One of the things that floored me, watching television coverage last night with footage of FEMA, FedEx, and other semis parked in a line, was a reporter in coastal Mississippi saying that some of these devastated areas will not be getting food or water from FEMA for four or five more days, because the aid first has to be organized in other states, then shipped to the affected states, then distributed out to the areas that need it, then distributed to the people currently without food or homes.
Floored me, because the described convoy-and-redistribution system is great, just great, if you're restocking a K-Mart. But these people can't wait four or five days to get water. These people need food and water NOW, or a great many more will die. The government plan is well and good, except that those people can't wait for distribution centers and tractor trailers full of food. They need a way to stay alive and healthy before those things arrive, and they're not getting them.
Look, the rest of this post is pure, rant. And not snarky rant, just the old fashioned kind.
I am very, very sympathetic to the staggering logistics of efforts such as this -- but dammit, this isn't rocket science. It's taken this long for the federal government to apparently
figure out that this really is a disaster. And even then, it is being executed as a organized and plodding convoy, and not as a panicked attempt to save lives.
Where was the necessary government sense of panic, these last days? If you can't get your supplies into the farthest community, then for the love of god why didn't we, and why aren't we, airlifting water and MRE's into these communities? Drop them by parachute. Drop the damn MRE's without parachute -- just get them on the ground somehow, in boxes or piles or scattered across wide areas. I don't care if a water crate smashes an already-damaged rooftop or two. For the first few days, you shovel as much food, water, and security at the problem as you can to stop the sense of panic and keep people alive until better disaster relief efforts can reach them. You don't leave them abandoned until you can clear enough roads to let the trucks through. And then you send troops to keep the peace, prevent hoarding, or do any of the other "police action" tasks so utterly dismissed by George Bush until he actually became president.

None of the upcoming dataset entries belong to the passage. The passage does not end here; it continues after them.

Calculated properties

DFT-r2SCAN predicts that BiScMoO6 (#163) has a Vzz at the O nucleus of 3.78 ×10²¹ V/m², an electric field gradient asymmetry η at the oxygen nucleus of 0.07, an absolute value of the nuclear quadrupole coupling constant of oxygen of 2.34 MHz and a highest ν_NQR(O) of 0.701 MHz.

DFT results

At the LDA on r2SCAN+rVV10 geometries level, an unsupported (001) nanosheet comprising 6 cationic layers of orthorhombic Pca21-ZrO₂ (polar c axis, 1 HF adsorbed on each surface per 27 Å² cell, surfaces labeled by the as-cut polarization) (remark: not checked against measurements; the film left that phase as it relaxed, and what it became depends on the search; rough, as the bare film leaves this phase) shows an adsorption energy per HF relative to the bare film (negative if favorable) of -3.066 eV.
At the LDA on r2SCAN+rVV10 geometries level, a slab model of the tetragonal HfO₂ (110) surface (P42/nmc, free-standing, 6 cation layers) (orientation given for a 3.6 × 3.6 × 5.2 Å bulk cell, top and bottom each with 1 × (O exchanged for 2 Cl) per 26 Å²) (remark: not checked against measurements; the film left that phase as it relaxed, and what it became depends on the search; the bare film was held to its symmetry) shows an E(products) − E(reactants) per O replaced by 2 Cl when the clean slab reacts with HCl and liberates H₂O of -2.415 eV.
At the r2SCAN on r2SCAN+rVV10 geometries level, an unsupported (011) nanosheet comprising 8 cationic layers of orthorhombic Pca21-Hf₀.₅Zr₀.₅O₂ (polarization along the c axis, alternating Hf/Zr layers, coverage of 3 NH₃ per 37 Å² on each surface) (remark: not checked against measurements; includes the effect of the field from its faces' net charge; rough, as the bare film leaves this phase) shows an adsorption energy per NH₃ relative to the bare film (negative if favorable) of -0.681 eV.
DFT (r2SCAN) gives Nd3GaO6 (Cmc21) a density of 6.65 g/cm³ and an energy above competing phases of -21 meV/atom.
r2SCAN+rVV10 predicts that Nb$_{3}$SeI$_{7}$ (#156) has a density of 6.03 g/cm³, an energy above competing phases of -32 meV/atom and a cohesive energy of 3.76 eV/atom.
DFT (PBE) gives Cu4TiS4 (I-42m) a density of 4.52 g/cm³, an energy above competing phases of -56 meV/atom and a cohesive energy of 4.13 eV/atom.
DFT (r2SCAN) gives NpIr$_{2}$Si$_{2}$ (neptunium iridium silicide) (#129) a density of 13.32 g/cm³, an energy above competing phases of -115 meV/atom, a cohesive energy of 6.62 eV/atom and a states at Fermi level of 0.49 per eV per atom.
DFT (PBE) predicts that LiIrGa2 (Fm-3m) has a density of 9.94 g/cm³, an energy above competing phases of -68 meV/atom, a cohesive energy of 4.03 eV/atom and a states at Fermi level of 0.41 per eV per atom.
DFT (r2SCAN) gives MnNbO$_{4}$ (manganese niobium oxide) (#119) a density of 4.79 g/cm³, an energy above competing phases of 77 meV/atom, a cohesive energy of 6.00 eV/atom and a states at Fermi level of 0.16 per eV per atom. When MnNbO4 (rutile, P42/mnm) is measured, the density is 5.02 g/cm³ (293 K, pycnometry).
r2SCAN+U gives Sr$_{3}$CrO$_{5}$ (strontium chromium oxide) (#59) a density of 5.24 g/cm³, an energy above competing phases of 15 meV/atom and a states at Fermi level of 0.15 per eV per atom.
r2SCAN+rVV10 gives NaPbSbTe$_{3}$ (#9) a density of 6.29 g/cm³, an energy above competing phases of 10 meV/atom and a cohesive energy of 2.93 eV/atom.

Computed values

crystal; space group; case; method; remark; result
NbW2Mo4; Fmmm; (110) surface, 6.4 Å film; r2SCAN+SOC; -; density of states N(E) averaged over approximately EF ± 0.2 eV 0.850 states/eV per atom
MgSn2; R32; In_Mg, 1-in-8 replacement; LDA; doubtful: it includes the strain energy of another functional's geometry; ΔE_sub 0.11 eV
(001)-oriented Rb2MoO2S2 surface; C2/c; 8.4 Å thick film; r2SCAN+SOC; -; VBM depth below vacuum 5.93 eV
BiB2O4F; P32; -; SevenNet-l3i5+D3(BJ) (machine-learned potential); -; heat of formation -2.27 eV/atom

Computed values

Experimentally, ZnTe (cubic, F-43m) has an electron affinity of 3.5 eV. According to GGA-PBE, cubic ZnTe(110) surface [#216] (4.4 Å film) has an electron affinity of 3.09 eV.
According to PBE+D3(BJ), a sheet of BiSbTe3 [P2/m] (1 layer) has an electron affinity of 4.23 eV.
Experimentally, PbSe (Fm-3m) has an electron affinity of 4.2 eV. At the GGA-PBEsol level, a sheet of orthorhombic PbSe [#63] (3 layers) shows an electron affinity of 3.58 eV.
At the revPBE+D3(BJ) level, monoclinic AlGa5P6(010) surface [#8] (5.8 Å film) shows an electron affinity of 4.90 eV.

First-principles data

Within optB88-vdW, NbW<sub>3</sub>Se<sub>8</sub> [Pmm2] (uniaxial ε_[100] = -3%, ε<sub>⊥</sub> = 0) is found to have a DOS near E<sub>F</sub> (about ±0.4 eV) of 0.272 states/eV per atom.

{"compound": "FeCo2NiB2 (iron cobalt nickel boride)", "space_group": "No. 8", "system": "neutral Fe monovacancy, 36-atom simulation cell", "method": "PBEsol", "average outward breathing displacement of the defect's nearest neighbours [Å]": -0.036, "greatest distance moved by any host atom [Å]": 0.083}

DFT results

- Si₃Sn₅ (space group P3m1, #156): PET-OMAD-S (machine-learned potential) arithmetic mean of the Voigt and Reuss shear moduli 15.54 GPa, Hill-averaged Young's modulus 42.31 GPa, stiffness matrix element C11 77.04 GPa, stiffness matrix element C12 37.55 GPa, stiffness matrix element C13 32.55 GPa, stiffness matrix element C33 98.49 GPa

Computed values

Formula; Symmetry; System; Method; Remark; Result
hexagonal Se4TiW; P-6m2, no. 187; -; GFN1-xTB (tight binding); doubtful: it relaxed to a cell whose proportions differ from the given one's by over 8%; "electronic DOS in a window of about ±0.4 eV centered on the Fermi energy 0.605 states/eV per atom; highest zone-center phonon frequency of the computed cell 295.9 cm^-1"
monoclinic FePRuSi; Pm, no. 6; 1/1 SL; GGA-PBEsol; -; "electronic DOS in a window of about ±0.4 eV centered on the Fermi energy 0.588 states/eV per atom; spin polarization P close to the Fermi level -15.49 %; largest local magnetic moment (spin contribution) 0.685 μB"
GeSe2; P-3m1; -; PBE+D3(BJ); -; electronic DOS in a window of about ±0.4 eV centered on the Fermi energy 0.304 states/eV per atom
rhombohedral CFLaY; R-3m, no. 166; 2/2 SL; GGA-PBEsol; -; electronic DOS in a window of about ±0.4 eV centered on the Fermi energy 0.328 states/eV per atom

The French Quarter, as the only moderately dry place of the city, should not be a free-for-all of people seeking food and clothing while other much less sympathetic characters stock up on whatever electronics or jewelry they can lay their hands on. It should be a safe zone for those N.O. residents who can't get to any other dry location. Can't get properly equipped national guardsmen in to secure 'safe' areas? Then for the love of god, at least send paratroopers to establish basic perimeters where people can be safe to come get airlifted supplies without it becoming a riot.
This is not a drill. This isn't a FedExable problem. When people are actively dying, you don't organize in warehouses. For the first few days, you do it the bad way, until you can organize the good way. You commandeer every truck and helicopter, you mobilize every troop you can muster, and you start throwing food and water at the problem, wherever you can, even if it only a helicoptered crate at a time, even if there's no plan, even if some people get more than others, if you don't know where you have and haven't dropped it before. You give them food and water, so that they will know more food and water are on the way, and so they know they aren't being left to scrounge or die.
You can can focus on longer-term, convoyed, more effective aid WHILE you are shoveling as much food, water, and security at the situation as you possibly can muster.
I honestly am beginning to wonder if the officials organizing this effort have any disaster relief experience. And I am honestly long-past-beginning to wonder whether or not our Iraqi adventure has left our domestic protection so utterly barren as to be useless when a disaster like this occurred. Are there cargo planes, for airdrops? Where are the helicopters -- not by fours and fives, but in waves?
Where the hell have the troops been?